* Camera -- Allows the app to take pictures and videos with this camera. This permission allows the app to use the camera at any time without your confirmation.
It's so you can use the app's barcode scanning capabilities to scan the barcodes of your rewards cards, or the number on your regular credit/debit card.
* Read your contacts -- Allows the app to read data about your contacts stored on your phone, including the frequency with which you've called, emailed, or communicated in other ways with specific individuals. This permission allows apps to save your contact data, and malicious apps may share contact data without your knowledge.
It's so you can send money to your friends, presumably sorted by who you talk to most frequently.

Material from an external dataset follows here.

Relaxed structures: P213 RhSi(100) on Pm-3m BaSnO3(100)

4 cells of RhSi(100) on 5 of BaSnO3(100), with [001] along [012]; the film is strained by −1.5% and −1.5% in the plane and +1.9% along its normal. The learned potential PET-MAD placed the film on the substrate, for up to three pairs of terminations. DFT then relaxed up to 6 Å on each side of the interface, with the rest of the substrate held and the rest of the film rigid, and the same atoms of each slab alone.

Frankly, for anyone who has used these apps, it should be pretty obvious what these permissions are for. Heck, the second permission should be obvious from just reading the description of the app, and the first permission is heavily implied by the fact that you can, in fact, add such cards from within the app.
Not having used the other 2 apps you mentioned, I can't really say why they need the permissions they need (my guess is the Starbucks app lets you call HQ if you have an issue or something). But they're in control of your money, and all you're concerned about is whether they _might_ make some phone calls you don't want them to make? They _might_ see that you're also running some other apps at the same time? Give me a break. There's nothing particularly nefarious about these permissions, and that Citeworld article is overblowing things as well. "I also wonder if Wallet's slow adoption rate has something to do with these intrusive permissions."? How about, "It's blocked by several major carriers to promote their own payment scheme, which somehow is accepted in even fewer places than the already rarely-accepted Google Wallet"?